Eskom board chair Ben Ngubane denies the damning corruption allegations levelled against himself and Chief Operating Officer Brian Molefe in regard to the sale of Optimum mine, Eyewitness News reported on Tuesday.
AmaBhungane released an investigative report revealing evidence that strongly suggests that Ngubane may have had a hand in the Gupta family buying the Optimum mine. In the report, former Mineral Resources Minister Ngoako Ramatlhodi alleges that Molefe and Ngubane attempted to bully him into blackmailling resources giant Glenore, to ensure that a Gupta-owned company could take control of the mine, and that Zuma had fired him for failing to comply
Ngubane told Eyewitness News that Ramatlhodi's allegations were "preposterous" and false.
"We can't instruct a minister on what to do. We take our problems to ministers and ask for help. Now for a minister to claim that we made him take a decision on something is preposterous, he said.
Glencore, which used to own Optimum, had placed the mine into business rescue in August after Molefe refused to renegotiate the price of a long-term supply contract and reinstated a disputed R2,17 billion penalty that Optimum supposedly owed for supplying substandard coal.

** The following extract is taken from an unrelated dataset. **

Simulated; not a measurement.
{"material": "amorphous C₃₇N₂₈Si₂₄H₁₁ at 2.268 g/cm³", "family": "covalent amorphous films", "design": {"base": "C", "second": "Si", "second_percent": 24, "third": "N", "third_percent": 28, "fourth": "H", "fourth_percent": 11, "packing": 76}, "nominal_atomic_percent": {"C": 37.0, "H": 11.0, "N": 28.0, "Si": 24.0}, "method": "One cell of this glass, which learned potentials quenched from the melt and DFT then relaxed. One cell's values scatter about the glass's. Springs hindered gas molecules from forming while it was hot, and where there is Si they also hinder any O from bonding to C or H. The density is an input. So fast a quench leaves far more dangling bonds than a real film has, and the composition may really crystallise or unmix. VASP then calculated the cells in r²SCAN+rVV10 at one k-point, without spin. A cell counts as relaxed if no force is over 0.15 eV/Å. A learned potential proposes how the ions follow a strain or a field, and directions in which it slides are pinned. That can leave one cell's modulus a fifth too high. The moduli are Voigt's averages, an upper bound. Neighbours are counted within 0.4 Å of the sum of their covalent radii but not across four-membered rings, and their means are over the atoms other than hydrogen. The mean bond length averages each kind of bond's median, and leaves out bonds to hydrogen. The formation energy is from the elements' crystals and molecules, whose runs had their own cutoff and k-meshes, with no correction. The electrons' responses are plain r²SCAN's. The spectrum is of independent electrons on a finer mesh, with the empty bands raised by HSE06's shift. The index is at 633 nm, from ε∞ in a finite field, with that spectrum's dispersion. A defect's absorption can pull a cell's index below √ε∞.", "check_against_measurements": {"summary": "Against measurements on deposited films, at their measured densities, this method's mean error, and its root-mean-square error in a change, were: Young's modulus 15% high and 31% (9 cases, and 4 with no value); index 31% high and 76% (10 cases, and 7 with no value); dielectric constant κ 4% low and 23% (13 cases, and 1 with no value). Over amorphous materials of all sorts, they were 1% high and 2% for 50 bond lengths, and 1% high and 13% for 53 coordination numbers. The index did no better than predicting no change. No formation energy or thermal conductivity was compared.", "properties": {"Young's modulus": {"bar": "missed, with an error in a change of 31%, against a bar of 22% and 143% for predicting no change", "least_change_taken_as_resolved": "37%"}, "dielectric constant κ": {"bar": "missed, with an error in a change of 23%, against a bar of 15% and 40% for predicting no change", "least_change_taken_as_resolved": "27%"}, "mean bond length": {"bar": "missed, with an error in a change of 2.7% among films, against a bar of 2% and 22% for predicting no change", "least_change_taken_as_resolved": "4%"}, "mean coordination number": {"bar": "missed, with an error in a change of 13% (15% among films), against a bar of 10% and 69% for predicting no change", "least_change_taken_as_resolved": "17%"}}, "failed": {"refractive index": "an error in a change of 76%, against a bar of 3.5% and 18% for predicting no change"}}, "atoms_in_the_cell": {"C": 40, "H": 12, "N": 30, "Si": 26}, "density_g_per_cm3": 2.268, "youngs_modulus_gpa": 148.823, "mean_coordination": 3.292, "mean_bond_length_angstrom": 1.682, "formation_energy_ev_per_atom": -0.224, "pressure_gpa": -3.069, "bulk_modulus_gpa": 79.668, "shear_modulus_gpa": 62.601, "hse06_gap_between_levels_at_gamma_ev": 0.605, "failures": ["It gave no response to a field. Its gap in r²SCAN is under 0.25 eV, which is too narrow for a finite field."], "structure_from_the_learned_potential": {"cubic_cell_side_angstrom": 10.635, "positions_angstrom": {"C": [[0.407, 4.759, 0.891], [1.737, 0.264, 3.188], [7.736, 1.864, 1.738], [2.908, 1.809, 7.579], [3.061, 1.474, 4.901], [2.748, 4.843, 3.508], [1.114, 9.639, 6.919], [9.356, 9.118, 7.151], [9.07, 2.889, 0.136], [2.817, 3.603, 4.081], [9.983, 2.477, 1.317], [5.861, 9.057, 9.685], [3.077, 2.83, 5.356], [2.346, 2.63, 3.089], [5.706, 3.918, 8.668], [1.766, 5.475, 0.876], [7.552, 3.294, 4.809], [2.984, 0.518, 7.033], [5.958, 4.609, 3.249], [7.808, 2.176, 0.426], [1.774, 3.34, 2.019], [8.218, 8.642, 6.488], [6.803, 0.897, 2.354], [3.153, 2.998, 6.775], [2.464, 1.371, 3.588], [6.773, 3.98, 4.001], [0.962, 9.974, 3.068], [6.015, 8.965, 0.531], [2.461, 1.971, 8.999], [3.373, 0.379, 5.691], [9.777, 5.257, 0.45], [8.769, 4.374, 0.106], [7.205, 3.052, 6.172], [0.126, 8.498, 7.017], [0.512, 3.458, 1.435], [2.534, 4.643, 1.958], [4.363, 4.529, 8.416], [3.313, 4.288, 7.533], [2.331, 9.873, 7.492], [10.453, 3.268, 5.878]], "H": [[1.997, 1.046, 9.346], [1.736, 2.782, 9.088], [3.544, 4.475, 1.568], [0.748, 10.438, 6.275], [3.287, 2.181, 9.681], [7.061, 1.909, 10.332], [10.383, 1.482, 1.092], [4.293, 5.489, 8.922], [5.391, 4.162, 2.442], [2.214, 5.06, 10.587], [9.514, 2.599, 9.814], [5.721, 2.825, 8.606]], "N": [[10.122, 7.59, 4.018], [0.332, 7.765, 1.37], [8.542, 0.852, 4.933], [4.574, 9.676, 3.369], [6.123, 0.335, 5.042], [3.15, 8.406, 1.107], [9.493, 7.796, 9.644], [10.463, 2.922, 4.707], [8.946, 2.234, 2.404], [5.324, 8.827, 6.394], [2.377, 7.668, 3.464], [7.892, 9.334, 3.066], [9.287, 10.105, 8.079], [1.783, 7.95, 9.519], [1.571, 6.238, 5.723], [9.343, 6.1, 6.223], [4.108, 0.491, 0.937], [6.4, 6.158, 6.78], [8.221, 4.83, 8.302], [0.595, 5.888, 8.245], [8.152, 7.221, 1.685], [3.472, 7.079, 7.566], [8.677, 10.107, 0.323], [6.869, 9.166, 8.864], [4.429, 6.601, 4.964], [7.317, 6.905, 4.362], [6.339, 6.119, 10.475], [10.455, 3.608, 7.038], [4.485, 9.156, 9.365], [5.235, 7.145, 2.427]], "Si": [[4.904, 7.115, 6.537], [4.766, 9.933, 5.118], [5.011, 0.407, 2.295], [7.4, 0.073, 3.919], [1.826, 7.438, 0.546], [4.202, 9.559, 0.409], [3.845, 8.215, 2.66], [8.433, 7.728, 3.331], [7.815, 6.927, 6.02], [8.985, 2.289, 4.133], [9.767, 5.118, 7.58], [6.818, 4.496, 7.301], [2.179, 5.817, 7.32], [3.109, 8.495, 8.487], [6.416, 7.197, 1.071], [7.48, 9.856, 1.41], [0.292, 7.556, 8.686], [7.179, 4.893, 9.786], [9.522, 7.107, 0.623], [8.673, 9.391, 9.479], [0.01, 7.106, 5.647], [7.254, 1.122, 6.219], [0.735, 8.206, 2.976], [5.757, 6.358, 3.83], [6.794, 9.541, 7.13], [2.762, 6.366, 4.484]]}}, "structure_relaxed_by_dft": {"cubic_cell_side_angstrom": 10.635, "positions_angstrom": {"C": [[0.41, 4.761, 0.862], [1.692, 0.275, 3.201], [7.716, 1.893, 1.768], [2.886, 1.822, 7.576], [3.064, 1.478, 4.889], [2.75, 4.841, 3.496], [1.119, 9.643, 6.858], [9.373, 9.102, 7.145], [9.065, 2.89, 0.133], [2.796, 3.603, 4.085], [9.972, 2.483, 1.326], [5.868, 9.065, 9.703], [3.058, 2.836, 5.353], [2.315, 2.633, 3.101], [5.725, 3.92, 8.677], [1.783, 5.47, 0.859], [7.509, 3.317, 4.846], [2.954, 0.529, 7.019], [5.928, 4.567, 3.224], [7.775, 2.219, 0.454], [1.733, 3.349, 2.043], [8.226, 8.605, 6.506], [6.798, 0.897, 2.366], [3.155, 3.004, 6.776], [2.44, 1.371, 3.584], [6.777, 3.957, 3.967], [0.931, 9.971, 3.059], [6.002, 8.989, 0.543], [2.463, 1.975, 9.011], [3.368, 0.377, 5.683], [9.784, 5.268, 0.459], [8.78, 4.365, 0.102], [7.237, 3.039, 6.196], [0.137, 8.496, 6.986], [0.497, 3.46, 1.44], [2.54, 4.633, 1.949], [4.388, 4.541, 8.404], [3.345, 4.293, 7.517], [2.318, 9.872, 7.475], [10.481, 3.272, 5.895]], "H": [[1.938, 1.074, 9.341], [1.793, 2.832, 9.128], [3.542, 4.418, 1.552], [0.744, 10.435, 6.205], [3.312, 2.114, 9.689], [7.018, 1.942, 10.369], [10.374, 1.484, 1.114], [4.346, 5.513, 8.893], [5.326, 4.121, 2.439], [2.234, 5.076, 10.562], [9.51, 2.543, 9.825], [5.759, 2.824, 8.648]], "N": [[10.124, 7.564, 4.004], [0.343, 7.752, 1.366], [8.548, 0.857, 4.962], [4.578, 9.68, 3.373], [6.12, 0.361, 5.059], [3.144, 8.421, 1.113], [9.5, 7.815, 9.646], [10.476, 2.954, 4.708], [8.939, 2.249, 2.434], [5.337, 8.815, 6.375], [2.373, 7.675, 3.47], [7.898, 9.339, 3.07], [9.301, 10.091, 8.067], [1.786, 7.971, 9.52], [1.58, 6.225, 5.721], [9.355, 6.077, 6.213], [4.081, 0.519, 0.948], [6.414, 6.152, 6.775], [8.249, 4.83, 8.324], [0.61, 5.898, 8.247], [8.144, 7.223, 1.673], [3.478, 7.084, 7.567], [8.65, 10.165, 0.302], [6.88, 9.149, 8.879], [4.431, 6.578, 4.962], [7.32, 6.873, 4.344], [6.328, 6.142, 10.457], [10.461, 3.592, 7.064], [4.489, 9.17, 9.362], [5.23, 7.141, 2.423]], "Si": [[4.909, 7.109, 6.534], [4.772, 9.943, 5.123], [5.032, 0.372, 2.27], [7.401, 0.081, 3.922], [1.842, 7.443, 0.538], [4.182, 9.583, 0.398], [3.842, 8.217, 2.664], [8.432, 7.725, 3.326], [7.829, 6.916, 6.0], [9.01, 2.28, 4.156], [9.793, 5.125, 7.585], [6.853, 4.524, 7.322], [2.192, 5.818, 7.327], [3.11, 8.512, 8.477], [6.403, 7.216, 1.064], [7.475, 9.88, 1.412], [0.299, 7.581, 8.677], [7.181, 4.906, 9.804], [9.521, 7.119, 0.617], [8.673, 9.405, 9.473], [0.02, 7.09, 5.635], [7.264, 1.043, 6.236], [0.735, 8.191, 2.972], [5.756, 6.334, 3.817], [6.808, 9.51, 7.151], [2.765, 6.366, 4.48]]}}, "run_times": ["melt and quenches on learned NEPs in LAMMPS, and an anneal on PET-MAD-S 1.6, 6 runs (106 to 108 atoms): 4,382 to 4,613 s each on 4 vCPUs (AMD EPYC).", "r²SCAN+rVV10 relaxation in VASP, 6 runs (106 to 108 atoms): 289 to 1,333 s each on 16 vCPUs (AMD EPYC, Intel Xeon).", "r²SCAN response to a field in VASP, 2 runs (108 atoms): 1,064 to 1,365 s each on 16 vCPUs (Intel Xeon).", "r²SCAN response to a field in VASP (again, by damped steps, as the Born charges had missed their sum rule) (108 atoms): 3,178 s on 16 vCPUs (Intel Xeon).", "r²SCAN+rVV10 force constants in VASP, 2 runs (108 atoms): 407 to 552 s each on 16 vCPUs (Intel Xeon).", "r²SCAN+rVV10 elastic constants in VASP, 6 runs (106 to 108 atoms): 615 to 847 s each on 16 vCPUs (AMD EPYC, Intel Xeon).", "HSE06 levels in VASP, 4 runs (108 atoms): 68 to 674 s each on 16 vCPUs (AMD EPYC, Intel Xeon).", "r²SCAN optical spectrum in VASP, 4 runs (108 atoms): 445 to 608 s each on 16 vCPUs (AMD EPYC, Intel Xeon).", "r²SCAN response to a field in VASP, with no result, 2 runs: 58 to 65 s each on 16 vCPUs (AMD EPYC, Intel Xeon)."]}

According to amaBhungane's investigation, Ngubane and Molefe had demanded that Ramatlhodi suspend all Glencore's mining licences in South Africa. If Ramatlhodi had complied with this demand, then all of Glencore's licenses would have brought Glencore's 14 coal operations to a standstill and risked the jobs of its 35,000 employees in South Africa. At the time Glencore supplied roughly 14% of Eskom's coal needs. Ramatlhodi alleges that his failure to comply is the reason Zuma fired him.